The US And Iran Are Talking. Why The Continued Fear Mongering?

I have such a difficult time with all the misinformation and propaganda surrounding Iran and any nuclear program that they may or may not be developing. It's impossible for an intellectually honest discussion to happen. And even when we have positive developments, members of the news corps are still fear mongering the great Iranian nuclear bogeyman:

Last Saturday—the same day the United States and Iran were having "constructive and useful" discussions on Iran's nuclear program in Istanbul, according to EU foreign policy chief Catherine Ashton -- the New York Times published a piece titled, "Seeking Nuclear Insight in Fog of the Ayatollah's Utterances," over the byline of James Risen.

That piece contained the following paragraph:

Complicating matters further, some analysts say that Ayatollah Khamenei's denial of Iranian nuclear ambitions has to be seen as part of a Shiite historical concept called taqiyya, or religious dissembling. For centuries an oppressed minority within Islam, Shiites learned to conceal their sectarian identity to survive, and so there is a precedent for lying to protect the Shiite community.

No "analyst" at all was specifically cited in support of this argument anywhere in the article. It should be obvious that when the United States has threatened war against a country, it treads in the precincts of racist war propaganda for a news article about that country to essentially say, "Because of their religion, their leaders aren't like our leaders—they lie," without substantiating that claim at all or presenting balanced views of experts on the topic.

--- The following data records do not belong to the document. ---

When the silylation channel of the gas-phase NbBr₅ + Si₂H₆ reaction leading to Nb(SiH₃)Br₄ + SiH₃Br is calculated with ωB97X-D3(BJ), the ΔS_r(T = 298 K, P = 1 bar) is 9.1 J/(mol K) and the ΔZPVE from reactants to products is 3.5 kJ/mol.
When the reaction 2 Ni(iPr-dad)2(g) + SiHCl3(g) → Ni2Si(s) + 4 CH3CHCH2(g) + 4 CH3CN(g) + 4 C2H4(g) + 4 HCN(g) + 3 H2(g) + 3 HCl(g) (iPr-dad: 1,4-diisopropyl-1,4-diazabutadiene) is calculated with ωB97M-V with measured sublimation enthalpies and rev-vdW-DF2's formation energy of the solid (remark: this method missed its lab check), the heat of reaction at 298 K (ΔH) is 12.11 eV.
When Co on Hf's site in HfZrO4 in Pc (net spin 4 μB at charge +1 and 5 μB at charge 0, in a metastable form at charge +1) is calculated with DD-r2SCAN (remark: the same atoms are lower as another defect; may be a broken-symmetry spin state; such values missed their lab check), the effective mode energy in charge state +1, one-dimensional +1/0 configuration coordinate is 27 meV, the reorganization energy in charge state 0, from the optimized geometry of charge state +1 is 1.30 eV, the Huang–Rhys factor S for relaxation in charge state 0 from the geometry of charge state +1 is 38, the effective mode energy in charge state 0, one-dimensional +1/0 configuration coordinate is 29 meV and the photoluminescence linewidth at 0 K for recombination of a conduction-band electron with the defect in charge state +1 is 0.54 eV.
When an N atom (in C6H16NSi; bonded to 2 C and Si) of reacted SiH3(NiPr2) (split into C6H16NSi (on O) and H (on Hf)) on bare, unpassivated (1̄11) surface of the monoclinic polymorph of HfO₂ (θ = 0.76 nm⁻²) is calculated with HSE06 ΔSCF on r2SCAN+rVV10 geometries (remark: not checked against measurements; other products may be lower), the ΔBE(N 1s) vs. N bonded to 2 C and Si in SiH₃(NiPr₂)(g) is -0.01 eV.
We ran HSE on Ni₂SbTe₂ in P6₃/mmc (after r2SCAN structural relaxation) (remark: without dispersion, so weakly bound layers or chains may lie too far apart) and found that its (ρ₀λ)_a, constant mean free path is 16.5 ×10⁻¹⁶ Ω m², its c-axis ρ₀λ figure of merit in the constant-mean-free-path approximation is 79.1 ×10⁻¹⁶ Ω m² and its ρ·λ (constant-MFP model, with ρ taken as 3/Tr σ) is 22.4 ×10⁻¹⁶ Ω m².
When a full inhibitor layer of hexafluoroacetylacetone (enol) (bound by Hhfac + OH* → C5HO2F6* + H2O) on a-SiO₂ with an OH site density of 4.1 sites/nm² (supercell area 1.45 nm², surface density 2.8 molecules per nm²) is calculated with r2SCAN+rVV10 (remark: one patch of a glass that a learned potential made; the full layer is unfavourable at 200 °C and 100 Pa; the slab has a lower form; this layer may not form), the slab HOMO energy vs. vacuum is -7.28 eV and the vacuum-referenced conduction band minimum (CBM) of the slab is -4.30 eV.
We ran ωB97M-V//ωB97X-D3(BJ) on PF₂Br⁻(g) → PF₂⁻(g) + Br(g) (remark: not checked against measurements) and found that its dissociation energy D_0 is 3.06 eV.
We ran r2SCAN on r2SCAN+rVV10 geometries on one N2 molecule in amorphous Al2SiO5 (at one cell's lowest site, centred 2.48 Å from the nearest atom of the undisturbed glass, closest contact N to O 2.48 Å) (remark: not checked against measurements; a learned potential made the glass) and found that its energy of solution from the gas phase (negative if energetically favourable) is 1.11 eV.
We ran ωB97X-D3(BJ) on gaseous POF2 (name: difluorooxophosphorus) and found that its zero-point energy is 0.263 eV.
We ran ωB97X-D3(BJ) on the pre-reactive complex for gas-phase ligand exchange between Al(CH₃)₂Cl and SiH₃N(CH₃)₂ to give Al(N(CH₃)₂)(CH₃)Cl and SiH₃CH₃ (total electron spin 0) and found that its Si–C distance (bond formed in the reaction) is 3.85 Å and its Si-C Mayer bond order (bond formed by the reaction) is 0.00.
We ran DD-PBE0 on HSE06 geometries on the Ni interstitial (Niᵢ) in 4H-carborundum in P6₃mc (4H polytype, charge +1, spin 1/2, about Cs symmetry, nucleus: Ni with 4 C at 1.90 to 2.07 Å and 6 Si at 2.22 to 2.37 Å, part of the defect and with the most spin) (remark: not checked against measurements) and found that its ⁶¹Ni quadrupole coupling constant is -41.3 MHz.
We ran RPBE on aluminium (Al) in Fm3̄m ([100] tensile test at a constant confining pressure of 8 GPa, other stresses relaxed, stress and strain measured from the hydrostatically compressed state) and found that its Cauchy stress at 15% tensile strain is 12.4 GPa.
When wurtzite GaN with Zn on 16.7% of the cation sites and Si on 16.7% of the cation sites (stress-free, one quasi-random Ga32Zn8Si8N48 cell, single domain) is calculated with DFT-LDA (remark: not checked against measurements), the elastic stiffness coefficient c11 (Voigt notation) is 359 GPa, the elastic stiffness coefficient c12 (Voigt notation) is 138 GPa, the elastic stiffness coefficient c13 (Voigt notation) is 105 GPa, the elastic stiffness coefficient c33 (Voigt notation) is 402 GPa and the elastic stiffness coefficient c44 (Voigt notation) is 94 GPa.
We ran optB88-vdW//rev-vdW-DF2 on the reaction Ir(CH2CHCHCH2)(Cp)* + H* → Ir(CH2CHCHCH2)* + CpH* on Ir(211) (remark: the same calculation in rev-vdW-DF2 missed its lab check; the barrier may be far too high, as the path may not begin at the reactant's lowest pose; DFT didn't follow the whole path) and found that its reaction barrier referenced to the separately adsorbed reactants is 2.30 eV.
When an O atom (in C5O5W; bonded to C, and to Co of the surface; O-C 1.22 Å, O-surface Co 2.09 Å) of reacted W(CO)6 (split into C5O5W (on Co) and CO (on Co)) on pristine Co(0001) (θ = 1.19 nm⁻²) is calculated with r2SCAN ΔSCF on r2SCAN+rVV10 geometries (remark: its lab check passed, but had no case like this; other products may be lower), the E_B(O 1s) (E_F = 0, calibrated to one experimental line) is 530.86 eV.
When an O atom (bonded to 2 Si at 1.63 Å with an angle of 135°; 2.9 Å into the amorphous SiO2 from the Si/SiO2 interface at the channel's upper face) in a stack of ZrO₂/SiO₂/(001) Si heterostructure is calculated with HSE (remark: one small model of the interface), the ground-state IAO charge of O is -0.92 e.
When gaseous Ni(iPr-amd)⁻ (singlet, rearranged, anion of: (N,N'-diisopropylacetamidinato)nickel) is calculated with B2GP-PLYP-D3(BJ)//ωB97X-D3(BJ) (remark: lacks the spin-orbit correction), the ΔE(singlet → triplet) excluding zero-point energy is 0.05 eV.
When an isolated neutral Cl–Ba atom pair (positive sign corresponds to δ+ on Ba, lowest electronic state obtained) is calculated with scalar-relativistic r2SCAN, the electric dipole moment μ(r = 2 Å) is 1.35 D and the electric dipole moment μ(r = 2.2 Å) is 2.26 D.
When Sr₂Pd₃P₃ (strontium palladium phosphide) in Immm (r²SCAN geometry, a < b < c setting) is calculated with GGA-PBEsol, the Sharvin conductance per unit area through the (111) plane is 0.330 ×10¹⁵ S/m².
When a suspended 0.86 nm diameter [110]-oriented nanowire of rhodium monosilicide (RhSi) in P2₁3 (periodic Rh₁₅Si₁₅ cell of 30 atoms, current parallel to the wire, at 300 K) is calculated with PBEsol + non-self-consistent spin-orbit coupling on rescaled r2SCAN geometries (remark: not checked against measurements; functionals differ widely on its moments; the k-mesh may miscount a channel), the ballistic conductance at E − E_F = -0.2 eV is 1.43 G₀, the ballistic conductance at E − E_F = -0.1 eV is 0.852 G₀, the ballistic conductance at E − E_F = +0.1 eV is 0.953 G₀ and the ballistic conductance at E − E_F = +0.2 eV is 1.50 G₀.
When an In atom (neighbours O at 2.04, 2.06, 2.14, 2.15 and 2.41 Å; nearest metal In at 3.07 Å; 5.38 Å from the defect) at an O vacancy (charge +1; the missing O was bonded to 4 In; nearest metals In at 2.0 Å, In at 2.3 Å, In at 2.4 Å, In at 2.8 Å and Zn at 3.7 Å) in amorphous In-Zn mixed oxide with a molar In-to-Zn ratio of 2:1 is calculated with LAK on r2SCAN geometries (remark: not checked against measurements; a learned potential made the glass; the structure isn't a minimum in HSE06; it may ionize in a larger cell; the isotropic part lacks core polarization; this form is never the stable one in HSE06), the isotropic ¹¹⁵In HFCC is 69.6 MHz, the principal hyperfine parameter A_ii of ¹¹⁵In (smallest in magnitude) is 67.4 MHz, the intermediate-magnitude principal value of the ¹¹⁵In hyperfine tensor is 67.6 MHz and the principal ¹¹⁵In hyperfine coupling constant of greatest magnitude is 73.8 MHz.
We ran HSE06-D3//r2SCAN+rVV10 on SiCl₄(ads) on bare β-phase Ga₂O₃(010) (coverage 0.73 per nm², reacted: split into SiCl2 (on O) and 2 × Cl (on Ga), 2 Si-Cl bonds opened) (remark: not checked against measurements; the surface is metastable, as it has a lower form; other products may be lower) and found that its adsorption energy with surface reaction, referenced to the gas-phase molecule (exothermic negative) is -5.42 eV.
We ran r²SCAN on a V_O defect in the vicinity of the polar-face 4H-SiC/nitrided SiO₂ interface (0.9 Å into the amorphous SiO2 from interface 1, the Si face, (0001), of 4H-SiC against nitrided SiO2) (remark: one site in one model; a metastable level in HSE06; the same calculation in HSE06 missed its lab check) and found that its E(+2/+1) − E_V in terms of the 4H-SiC valence band edge is 0.01 eV.
When an O atom (bonded to 2 In and 1 Ga at 1.79 to 2.11 Å) in amorphous In-Ga oxide (In:Ga = 1:1) (defect-free, quenched sample 2) is calculated with r2SCAN with semicore states (remark: such values missed their lab check; a learned potential made the glass), the C_Q(¹⁷O) is 4.45 MHz.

In his blog Informed Comment, Middle East scholar Juan Cole notes that taqiyya has been "widely misrepresented by Muslim-haters and does not apply in Khamenei's case." Cole explains that, historically, taqiyya was not a license to lie about anything, but permission to conceal one's religious identity in the face of life-threatening sectarian prejudice. He also notes that, in the twentieth century, the tide of Shiite legal opinion ran against taqiyya; and that Imam Khomeini, who led the 1979 Islamic Revolution in Iran, demanded that taqiyya be abandoned. Cole concludes by saying that the taqiyya argument is "just some weird form of Islamophobia."

Oh, for crying out loud. If lying makes a nation unfit for diplomacy, where does the U.S. stand? Of course national leaders lie. Nation, meet George W. Bush. But to insinuate that there is something inherently deceptive about Islam that makes anything uttered by Iranian mullahs suspect is just straight bigotry. Look at Israeli Deputy Prime Minister Dan Meridor in the video above. How many times has that now admittedly false meme been used to justify hostility and aggression towards Iran? How many American politicians have invoked it?

What message do we think we're sending Iran? Certainly not one desiring of peace.